For the second time the game was approaching completion, which per the rules of dramatic narrative meant it was time for disaster to strike again. Two of the key designers for Origin left the company on angry terms, leaving for former Origin and id Software programmer John Romero's start-up Ion Storm; Bob White followed them soon after, though he left Origin on rather more amicable terms. All three had creative differences with project leader Castillo's vision of the game. Little work was done on Ascension after this, and a month after White left, Castillo resigned due to a personality conflict with Richard Garriott. Ascension couldn't get a break; at least three times now it had been gutted right after making serious progress.
Richard Garriott at this point took direct control of the Ascension project. By now also, parent company Electronic Arts had become somewhat exasperated with the whole bloody mess and gave Origin a deadline for finishing Ultima IX: Christmas 1999, or else. This was not nearly enough time to implement the ambitious original script and all the features the developers wanted to incorporate in the final game. A period of frantic salvage work began: seven-day weeks, fifteen-hour days, developer nervous breakdowns, using every possible minute to slash Britannia's size, rewrite the plot into something more simplistic, and cut down the game's scale all so it had a chance of getting finished in time for the deadline. It's at this point where even a semblance of companions, most of the sidequests and all of the subplots, and NPC schedules were cut from the game, and it barely made it over the finish line, having won the race but lost its head and most of its limbs.

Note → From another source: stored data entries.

{"formula": "Zr(NMe2)4 adsorbed on bare Ir(111)", "case": "coverage 0.98 per nm², intact", "xc": "r2SCAN+rVV10", "deformation energy of the surface [eV]": 0.40, "deformation energy of the adsorbate [eV]": 2.85, "E_int between the deformed adsorbate and surface [eV]": -7.38, "non-local van der Waals contribution to the adsorption energy [eV]": -1.52}
{"formula": "hydroxylated alpha-Al2O3 (0001) carrying 15.3 × 10¹⁴ bridging OH/cm²", "case": "band of the bend of CH bonded to two C and Hf (mixed with the C-C stretch of CH bonded to two C; the 3rd highest in wavenumber of 8 such; one mode per cell) at the reacting site after the step O-H* + Hf(MeCp)2Me(OMe) → O-Hf(MeCp)2(OMe)* + CH4, 1.4 nm² cell", "xc": "r2SCAN+rVV10", "remark": "not checked against measurements; the product may have lower forms", "IR band intensity per simulation cell (electric field along the surface normal) [km/mol]": 1.1}
{"formula": "clean (110) surface of molybdenum", "case": "N atom (bonded to 2 C and Zr, and to Mo of the surface; one of 3 alike) of intact adsorbed ZrCp(NMe2)3, coverage 0.89 per nm²", "xc": "r2SCAN ΔSCF on r2SCAN+rVV10 geometries", "remark": "its lab check passed, but had no case like this", "binding energy E_b of the nitrogen 1s level with respect to the Fermi energy after calibration to one experimental line [eV]": 398.82}
{"formula": "In_Hf near the a-HfO2/a-InGaZn4O7 interface", "case": "0.7 Å into the amorphous HfO2 from interface 1, at a site bonded to 5 O", "xc": "HSE06 hybrid DFT", "remark": "one site in one model; a metastable level; this method missed its lab check", "(0/-1) charge transition level above the VBM of amorphous HfO2 [eV]": 1.16, "trap level (0/-1) below E_C of a-HfO2 [eV]": 4.39}
{"formula": "the gas-phase ion-pair formation e⁻ + iBu → Me2C=CH2⁺ + H⁻ + e⁻", "case": "parent molecule: isobutyl radical", "xc": "CCSD(T)//ωB97X-D3(BJ)", "remark": "not checked against measurements", "thermochemical threshold at 0 K [eV]": 9.73}
{"formula": "RuAl", "sg": "Pm-3m, no. 221", "case": "under a constant hydrostatic pressure of 4 GPa, in tension along [100], other stresses relaxed, stress and strain counted from the hydrostatic state", "xc": "RPBE", "tensile Cauchy stress σ at a strain of 1% [GPa]": 2.16, "tensile Cauchy stress σ at a strain of 2.5% [GPa]": 5.20, "tensile Cauchy stress σ at a strain of 5% [GPa]": 9.84, "tensile Cauchy stress σ at a strain of 7.5% [GPa]": 13.9, "tensile Cauchy stress σ at a strain of 10% [GPa]": 17.5, "tensile Cauchy stress σ at a strain of 12.5% [GPa]": 20.4}
{"formula": "pair of neutral V and Rh atoms in vacuum", "case": "lowest electronic state found", "xc": "scalar-relativistic r2SCAN", "energy difference ΔE between the second-lowest and lowest electronic configurations found at a separation of 1.6 Å [eV]": 0.61, "energy difference ΔE between the second-lowest and lowest electronic configurations found at a separation of 1.8 Å [eV]": 0.56}
{"formula": "H-transfer step from adsorbed CH3NC(CH3)NC to the Ni(111) surface, CH3NC(CH3)NC* → CH2NC(CH3)NC* + H*", "xc": "harmonic transition-state theory on RPBE//rev-vdW-DF2", "base-10 logarithm of the forward reaction rate constant in s⁻¹ at 200 °C": 3.2, "base-10 logarithm of the forward reaction rate constant in s⁻¹ at 300 °C": 4.8, "base-10 logarithm of the forward reaction rate constant in s⁻¹ at 400 °C": 5.9, "base-10 logarithm of the per-site reverse rate constant in s⁻¹ at 300 °C and unit coverages": 7.1}
{"formula": "Al3Lu", "sg": "Pm-3m, no. 221", "case": "Al_i", "xc": "PBEsol + transition-state theory with r2SCAN vibrations", "remark": "the same calculation in r2SCAN missed its lab check on diffusion in compounds; the barrier is too low for transition-state theory", "log10(D_defect / cm² s⁻¹) at 300 °C": -3.6}
{"formula": "a-InGaZnO4 model prepared by cooling at 270 K/ps", "case": "12 non-hydroxyl O atoms (those within 4 Å of the defect) at interstitial H (charge -1; as a hydroxyl; nearest metals In at 2.5 Å, In at 2.5 Å, In at 2.8 Å, Zn at 2.8 Å and In at 3.0 Å)", "xc": "r2SCAN meta-GGA", "remark": "not checked against measurements; a learned potential made the glass; metals trap two of the electrons, and in HSE06 such forms are almost never as stable as charge +1; without the cell's charged background, about 0.2 eV higher per unit of positive charge", "mean initial-state O 1s core-level shift (CLS) in binding energy vs. the same atoms without the defect [eV]": -0.20}
{"formula": "decomposition of adsorbed CH3C(C)NCCH to adsorbed CH3C(C)NC and adsorbed CH on Co/Si-terminated CoSi(100)", "xc": "RPBE//rev-vdW-DF2", "activation barrier relative to the adsorbed reactant [eV]": 1.41}
{"formula": "the gas-phase oxidative addition Ru(CH2CHCH2)2 + SiH2Cl2 → RuH(CH2CHCH2)2(SiHCl2)", "xc": "r2SCAN-D4//ωB97X-D3(BJ)", "remark": "the same calculation in ωB97M-V missed its lab check on transition metals' reaction enthalpies", "reaction enthalpy ΔH_r (298 K) [kJ/mol]": -189.1}
{"formula": "polar orthorhombic (Pca21) HfO2 with Ti on 12.5% of the cation sites", "case": "(111) film at +2% biaxial strain, one quasi-random Hf28Ti4O64 cell, single domain, axis 1 the long one and 3 along the polarization as counted from fluorite", "xc": "DFT-LDA", "remark": "not checked against measurements", "d33,f (clamped film, out-of-plane) [pm/V]": -1.80}
{"formula": "monoclinic P21/c Hf0.5Zr0.5O2 doped with 9.38% Ge on the cation sites", "case": "stress-free, one quasi-random Zr15Hf14Ge3O64 cell", "xc": "DFT (PBEsol)", "⟨ε^S⟩, static relative permittivity": 19.4, "lowest principal static dielectric constant at constant strain": 16.5, "intermediate principal component of the static permittivity tensor (clamped)": 19.8, "maximum principal static dielectric constant, strain-clamped": 21.9}
{"formula": "gas-phase dissociation Si(NEtMe)(OMe)2 → Si(NEtMe)(OMe) + OCH3", "xc": "PBE0-D3(BJ)//ωB97X-D3(BJ)", "remark": "not checked against measurements", "bond dissociation energy at 0 K [eV]": 2.70}
{"formula": "the gas-phase ion-pair formation e⁻ + ZrCl(NH2)2 → ZrCl(NH2)⁺ + NH2⁻ + e⁻", "xc": "PBE0-D3(BJ)//ωB97X-D3(BJ)", "remark": "not checked against measurements", "thermochemical threshold at 0 K [eV]": 10.46}
{"formula": "(001)-oriented SrIrO3/P4mm-PbTiO3/SrIrO3 heterostructure with SrO-terminated electrodes under short-circuit boundary conditions", "case": "17 cation planes thick, ending in TiO2, cubic perovskite SrIrO3 strained to fit the film, abrupt single-domain model, planes counted from the interface that the polarization points away from", "xc": "r2SCAN+rVV10", "remark": "not checked against measurements", "layer-resolved out-of-plane cation–anion polar shift (cation layer 13) [Å]": 0.20, "layer-resolved out-of-plane cation–anion polar shift (cation layer 14) [Å]": 0.24, "layer-resolved out-of-plane cation–anion polar shift (cation layer 15) [Å]": 0.20, "layer-resolved out-of-plane cation–anion polar shift (cation layer 16) [Å]": 0.24, "layer-resolved out-of-plane cation–anion polar shift (cation layer 17) [Å]": 0.17}
{"formula": "aqueous conversion of [SiO(C3H4O3)(OH)2]²⁻ (tetrahedral, singlet, ligand bound by 1 alcohol O) to [Si(C3H4O3)(OH)4]²⁻ (trigonal bipyramidal, singlet, ligand bound by 1 alcohol O)", "case": "balanced by liquid water; ligand, in any protonation state: L-lactate", "xc": "r2SCAN-D4/SMD//B3LYP-D4 with no outer waters", "remark": "not checked against measurements", "ΔG° at 25 °C [kJ/mol]": 12.5}
{"formula": "gas-phase protolysis Pt(CH3)2(cod) + N2H4 → Pt(NH2NH)(CH3)(cod) + CH4", "case": "cod: 1,5-cyclooctadiene", "xc": "PBE0-D3(BJ)//ωB97X-D3(BJ)", "remark": "the same calculation in ωB97M-V missed its lab check on activation energies", "H(TS) − H(separated reactants) at 298 K on the singlet (S = 0) surface [kJ/mol]": 134.5}
{"formula": "aqueous reaction of OH⁻ with [Al(OH)3-OSi(OH)3]⁻ (a cluster representing a silicate of Al) that breaks the Al–O bond", "case": "3 further explicit waters, etchant at 1 mol/L, hydrolysis", "xc": "ωB97M-V/SMD//B3LYP-D4", "remark": "this method missed its lab check; the change with temperature is unreliable; continuum solvation is poor at so high a charge; the metal has fewer neighbors than in many solids, so may react far more easily than its film; the metal may hold too few waters; ωB97M-V's barriers on metals are below measured ones; forms with a further bridge, which can be much lower, were left out", "Gibbs energy of activation at 80 °C taken as the largest increase from the reactants or any preceding minimum [kJ/mol]": 49.6, "log10 of the per-bond transition state theory rate in s⁻¹ at 80 °C in 1 M etchant": 5.5}
{"formula": "a-InGaZnO (In:Ga:Zn = 2:1:1)", "case": "Ga atom (bonded to 4 O; 2.75 Å from the defect) at an O vacancy (charge +2; the missing O was bonded to 1 In and 2 Ga; nearest metals In at 2.1 Å, Ga at 2.6 Å, Ga at 2.7 Å, Zn at 3.2 Å and In at 3.3 Å)", "xc": "LAK on r2SCAN geometries", "remark": "such values missed their lab check; a learned potential made the glass", "C_Q(⁷¹Ga) [MHz]": -23.8}
{"formula": "monoclinic (P21/c) HfO2", "case": "clamped to the polar phase's (011) plane at -2% biaxial strain, in its own lowest orientation", "xc": "DFT-LDA", "remark": "not checked against measurements", "shortest lattice parameter of the pseudocubic cell [Å]": 5.076, "intermediate axis length of the pseudocubic unit cell [Å]": 5.079, "max(a_pc, b_pc, c_pc) [Å]": 5.320}
{"formula": "an extra Hf atom in amorphous Ru50Ta50", "case": "relaxed from the largest voids, mean over sites", "xc": "RPBE on r2SCAN geometries", "remark": "the same calculation in r2SCAN missed its lab check; a learned potential made the glass; some hops end in hardly any well; single hops understate the barrier to diffusion", "E_m of the easiest single hop [eV]": 1.72}
{"formula": "dual cation-doped m-Hf0.5Zr0.5O2 (P21/c) with Gd on 6.25% and Sc on 6.25% of cation sites and charge-compensating vacancies on 3.12% of O sites", "case": "stress-free, one quasi-random Hf14Zr14Gd2Sc2O62 cell", "xc": "r2SCAN+rVV10", "ECN of Sc": 5.9, "average length of bonds to Sc [Å]": 2.134, "ECN of O": 3.4, "average length of bonds to O [Å]": 2.134}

The cut-up, unfinished and untested mess that EA published is the Ascension we have now.
The original version of Ascension is one of the most significant "lost games" in computer gaming, the CRPG equivalent of the Beach Boys' Smile or Harlan Ellison's third Dangerous Visions, and in the same league as the long-lost Black Isle Fallout 3, never-released Journeyman Project IV and canned Warcraft: Lord of the Clans. We can safely assume that the code and builds of the original isometric Bob White Ultima IX, or the in-progress Ed Castillo Ultima: Ascension are lost forever. Amusing, many elements of the original plot actually remain in the finished game, unexplained. Lord British's advanced age, normally unreachable but fully detailed areas of the dungeon Stonegate, a mysterious mirror in Lord British's bedroom, and many cutscenes which were re-purposed awkwardly when the events they were created for were removed.